We are ready to run a script that will exercise CUDA-aware MPI communication; let's call this hello-cuda-mpi.jl

using Oceananigans
using Oceananigans.Fields: interpolate!
using MPI

# Automatically distributes among available processors
arch = Distributed(GPU())

rank = arch.local_rank
Nranks = MPI.Comm_size(arch.communicator)
println("Hello from process $rank out of $Nranks")

x = y = z = (0, 1)
grid = RectilinearGrid(arch; size=(64, 64, 64), x, y, z, topology=(Periodic, Periodic, Bounded))

@info "The grid on rank $rank:"
@info "$grid"

c = CenterField(grid)
set!(c, (x, y, z) -> x * y^2 * z^3)

@info "c on rank $rank:"
@show c

u = XFaceField(grid)
set!(c, (x, y, z) -> x * y^2 * z^3)
interpolate!(u, c)

@info "u on rank $rank:"

#### ACTIONS TO TAKE
**a.** Using the text on the CUDA-aware MPI script, answer the following:
(i) What name is given to the script?
(ii) What size is passed to RectilinearGrid?
(iii) Which function call is assigned to u?
**b.** List, in order of appearance, every line in the text on the CUDA-aware MPI script that begins with "@info".

#### DATA PROVIDED
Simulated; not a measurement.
{"material": "amorphous Si₂₃Ge₁₄Se₆₃", "family": "selector and phase-change alloys", "design": {"base": "Se", "second": "Ge", "second_percent": 14, "third": "Si", "third_percent": 23, "fourth": null, "fourth_percent": 0}, "nominal_atomic_percent": {"Ge": 14.0, "Se": 63.0, "Si": 23.0}, "method": "One cell of this glass, which learned potentials quenched from the melt and DFT then relaxed. One cell's values scatter about the glass's. The melts were cooled under a load, which was chosen to bring six trial glasses near their measured densities. So fast a quench leaves more disorder than a real glass has, and the composition may really crystallise or unmix. VASP then calculated the cells in r²SCAN+rVV10 at one k-point, without spin. A cell counts as relaxed if no force is over 0.15 eV/Å. A learned potential proposes how the ions follow a strain or a field, and directions in which it slides are pinned. That can leave one cell's modulus a fifth too high. The moduli are Voigt's averages, an upper bound. Neighbours are counted within 0.4 Å of the sum of their covalent radii but not across four-membered rings, and their means are over the atoms. The mean bond length averages each kind of bond's median. The formation energy is from the elements' crystals and molecules, whose runs had their own cutoff and k-meshes, with no correction. The electrons' responses are plain r²SCAN's. The spectrum is of independent electrons on a finer mesh, with the empty bands raised by HSE06's shift. Tauc's line is fitted where α is 100,000 to 400,000 per cm. The index is at 1550 nm, from that spectrum alone. The index leaves out the defects' absorption, below the Tauc gap or under 0.25 eV in r²SCAN. A nearly gapless cell's index can be a fifth from the others'.", "check_against_measurements": {"summary": "Against measurements on chalcogenide films and glasses, this method's mean error, and its root-mean-square error in a change, were: density 3% low and 4% (32 cases, and 1 with no value); Young's modulus 14% low and 20% (32 cases); index 7% high and 11% (18 cases); dielectric constant κ 4% high and 24% (8 cases, and 2 with no value); Tauc gap 22% low and 29% (27 cases). Over amorphous materials of all sorts, they were 1% high and 2% for 50 bond lengths, and 1% high and 13% for 53 coordination numbers. Between like materials the Tauc gap did no better than predicting no change. There were too few cases to judge dielectric constant κ. No formation energy or thermal conductivity was compared.", "properties": {"density": {"bar": "met", "least_change_taken_as_resolved": "10%"}, "Young's modulus": {"bar": "missed, with an error in a change of 20%, against a bar of 13% and 44% for predicting no change", "least_change_taken_as_resolved": "22%"}, "refractive index": {"bar": "missed, with an error in a change of 11%, against a bar of 3.5% and 22% for predicting no change", "least_change_taken_as_resolved": "13%"}, "mean bond length": {"bar": "missed, with an error in a change of 2.7% among films, against a bar of 2% and 22% for predicting no change", "least_change_taken_as_resolved": "4%"}, "mean coordination number": {"bar": "missed, with an error in a change of 13% (15% among films), against a bar of 10% and 69% for predicting no change", "least_change_taken_as_resolved": "17%"}}, "failed": {"Tauc gap, between like materials": "an error in a change of 29%, against a bar of 9% and 24% for predicting no change"}}, "atoms_in_the_cell": {"Ge": 14, "Se": 63, "Si": 23}, "density_g_per_cm3": 3.593, "youngs_modulus_gpa": 13.306, "mean_coordination": 2.74, "mean_bond_length_angstrom": 2.371, "formation_energy_ev_per_atom": -0.325, "bulk_modulus_gpa": 10.415, "shear_modulus_gpa": 5.169, "failures": [], "structure_from_the_learned_potential": {"cubic_cell_side_angstrom": 14.508, "positions_angstrom": {"Ge": [[11.409, 3.255, 2.488], [7.712, 10.23, 12.843], [3.546, 8.862, 4.351], [3.255, 10.171, 7.705], [4.053, 11.596, 10.46], [9.822, 8.972, 5.578], [6.29, 8.864, 6.311], [11.802, 0.96, 1.26], [14.393, 13.691, 13.71], [11.902, 7.314, 8.066], [0.063, 10.078, 2.36], [0.975, 12.755, 8.968], [8.684, 7.472, 8.529], [1.965, 0.76, 1.947]], "Se": [[1.889, 11.826, 6.378], [10.373, 9.364, 7.991], [10.501, 0.678, 12.596], [13.36, 11.639, 8.301], [11.738, 6.976, 5.447], [6.987, 0.362, 7.622], [7.084, 0.929, 3.905], [9.832, 7.063, 0.734], [12.754, 4.885, 1.246], [14.396, 7.701, 2.994], [0.363, 5.487, 9.987], [1.089, 1.86, 9.525], [4.75, 12.662, 0.742], [5.82, 9.8, 11.2], [4.689, 12.452, 4.462], [9.481, 0.114, 1.267], [9.298, 4.205, 3.19], [8.111, 7.172, 6.055], [6.502, 5.535, 1.317], [7.623, 11.057, 6.23], [7.223, 9.278, 0.437], [9.544, 3.84, 13.974], [6.338, 4.164, 8.591], [1.355, 11.601, 13.641], [7.989, 11.894, 2.548], [4.149, 7.654, 14.004], [1.94, 10.591, 10.084], [0.443, 8.417, 6.742], [0.738, 0.9, 5.549], [13.92, 13.504, 11.228], [2.594, 4.114, 12.35], [11.426, 11.96, 13.484], [5.634, 4.195, 4.617], [9.841, 13.02, 9.921], [12.011, 1.476, 9.056], [11.946, 5.906, 12.186], [6.94, 6.566, 12.158], [4.152, 13.537, 11.773], [10.227, 5.64, 8.652], [13.117, 10.618, 4.731], [3.499, 6.823, 2.99], [3.694, 2.173, 6.98], [12.954, 9.227, 10.97], [12.675, 14.206, 3.215], [2.232, 0.655, 14.02], [1.662, 4.327, 4.574], [13.634, 2.595, 12.349], [4.904, 11.986, 8.372], [9.237, 2.815, 6.545], [0.257, 2.34, 1.952], [3.842, 6.103, 6.876], [3.511, 7.194, 10.303], [9.52, 9.242, 11.648], [9.896, 13.86, 5.221], [0.968, 7.385, 13.241], [12.467, 8.849, 14.412], [12.511, 3.233, 4.643], [8.577, 2.297, 10.361], [1.419, 13.092, 2.717], [6.051, 9.043, 3.716], [3.774, 1.57, 3.213], [7.779, 12.574, 13.084], [2.713, 9.956, 2.249]], "Si": [[13.487, 8.31, 4.947], [3.467, 12.115, 2.559], [8.754, 5.119, 1.204], [4.954, 4.083, 6.795], [10.253, 0.744, 10.321], [3.671, 5.404, 4.693], [6.629, 11.208, 4.223], [8.297, 0.855, 5.817], [4.992, 7.726, 11.916], [8.703, 13.965, 3.263], [6.392, 7.207, 14.3], [13.784, 1.529, 3.895], [0.797, 3.496, 11.07], [13.693, 1.15, 10.578], [11.149, 5.454, 14.28], [3.075, 13.019, 13.737], [9.861, 13.044, 12.198], [7.784, 2.4, 8.235], [14.478, 10.664, 6.625], [11.497, 9.896, 12.611], [13.299, 7.676, 12.635], [1.873, 6.122, 11.545], [2.48, 2.278, 5.035]]}}, "structure_relaxed_by_dft": {"cubic_cell_side_angstrom": 14.53, "positions_angstrom": {"Ge": [[11.322, 3.234, 2.547], [7.72, 10.273, 12.842], [3.677, 9.061, 4.54], [3.293, 10.095, 7.708], [4.087, 11.608, 10.444], [9.944, 9.046, 5.489], [6.391, 8.766, 6.224], [11.787, 1.065, 1.18], [14.5, 13.733, 13.674], [11.924, 7.307, 8.086], [0.044, 10.169, 2.351], [1.064, 12.775, 8.771], [8.606, 7.59, 8.458], [1.978, 0.784, 1.895]], "Se": [[1.931, 11.768, 6.334], [10.419, 9.394, 7.957], [10.577, 0.671, 12.596], [13.48, 11.521, 8.298], [11.729, 7.007, 5.364], [7.112, 0.248, 7.634], [7.073, 0.935, 3.925], [9.822, 7.095, 0.79], [12.728, 4.874, 1.324], [14.325, 7.76, 2.832], [0.288, 5.561, 10.077], [1.074, 1.965, 9.485], [4.796, 12.634, 0.714], [5.854, 9.812, 11.163], [4.75, 12.529, 4.428], [9.471, 0.179, 1.215], [9.263, 4.297, 3.322], [8.268, 7.189, 5.898], [6.465, 5.688, 1.468], [7.616, 11.042, 6.234], [7.239, 9.371, 0.439], [9.474, 3.848, 14.143], [6.214, 3.954, 8.731], [1.421, 11.625, 13.623], [8.068, 11.959, 2.562], [4.125, 7.813, 14.104], [1.963, 10.655, 10.031], [0.48, 8.339, 6.588], [0.718, 0.842, 5.47], [14.09, 13.518, 11.189], [2.562, 4.13, 12.369], [11.505, 11.957, 13.472], [5.623, 4.284, 4.776], [9.909, 12.985, 9.949], [12.058, 1.456, 9.059], [11.903, 5.852, 12.285], [6.875, 6.59, 12.271], [4.226, 13.547, 11.757], [10.163, 5.773, 8.79], [13.154, 10.639, 4.682], [3.365, 6.953, 3.314], [3.721, 1.971, 6.906], [12.922, 9.148, 10.997], [12.708, 14.182, 3.043], [2.32, 0.663, 14.003], [1.662, 4.27, 4.573], [13.651, 2.553, 12.366], [4.954, 11.93, 8.341], [9.159, 2.888, 6.576], [0.242, 2.345, 1.892], [3.673, 5.91, 7.133], [3.467, 7.255, 10.407], [9.512, 9.276, 11.63], [10.009, 14.029, 5.137], [0.92, 7.394, 13.331], [12.43, 8.841, 14.453], [12.514, 3.142, 4.666], [8.611, 2.226, 10.384], [1.439, 13.138, 2.659], [6.081, 9.112, 3.623], [3.799, 1.568, 3.157], [7.844, 12.606, 13.14], [2.694, 10.005, 2.392]], "Si": [[13.492, 8.294, 4.833], [3.492, 12.157, 2.543], [8.708, 5.191, 1.328], [4.875, 3.959, 6.907], [10.307, 0.702, 10.323], [3.609, 5.418, 4.893], [6.676, 11.253, 4.199], [8.338, 0.885, 5.806], [4.959, 7.806, 12.008], [8.733, 14.061, 3.226], [6.364, 7.299, 14.401], [13.774, 1.474, 3.813], [0.757, 3.533, 11.091], [13.758, 1.13, 10.571], [11.124, 5.441, 14.393], [3.144, 13.034, 13.722], [9.92, 13.052, 12.225], [7.776, 2.322, 8.28], [0.012, 10.586, 6.56], [11.485, 9.876, 12.636], [13.261, 7.629, 12.7], [1.833, 6.158, 11.628], [2.483, 2.209, 4.985]]}}, "run_times": ["melt and quench on a learned NEP in LAMMPS, and an anneal on PET-MAD-S 1.6, 6 runs (100 atoms): 1,162 to 1,249 s each on 4 vCPUs (AMD EPYC).", "r²SCAN+rVV10 relaxation in VASP, 6 runs (100 atoms): 331 to 1,472 s each on 16 vCPUs (AMD EPYC, Intel Xeon).", "r²SCAN response to a field in VASP, 4 runs (100 atoms): 963 to 2,279 s each on 16 vCPUs (AMD EPYC, Intel Xeon).", "r²SCAN+rVV10 force constants in VASP, 4 runs (100 atoms): 412 to 561 s each on 16 vCPUs (AMD EPYC, Intel Xeon).", "r²SCAN+rVV10 elastic constants in VASP, 6 runs (100 atoms): 902 to 1,136 s each on 16 vCPUs (AMD EPYC, Intel Xeon).", "HSE06 levels in VASP, 4 runs (100 atoms): 130 to 223 s each on 16 vCPUs (AMD EPYC, Intel Xeon).", "r²SCAN optical spectrum in VASP, 4 runs (100 atoms): 317 to 668 s each on 16 vCPUs (AMD EPYC, Intel Xeon)."]}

#### WRITTEN ANSWERS
**a.**
(i) hello-cuda-mpi.jl
(ii) (64, 64, 64)
(iii) XFaceField(grid)

**b.**
@info "The grid on rank $rank:"
@info "$grid"
@info "c on rank $rank:"
@info "u on rank $rank:"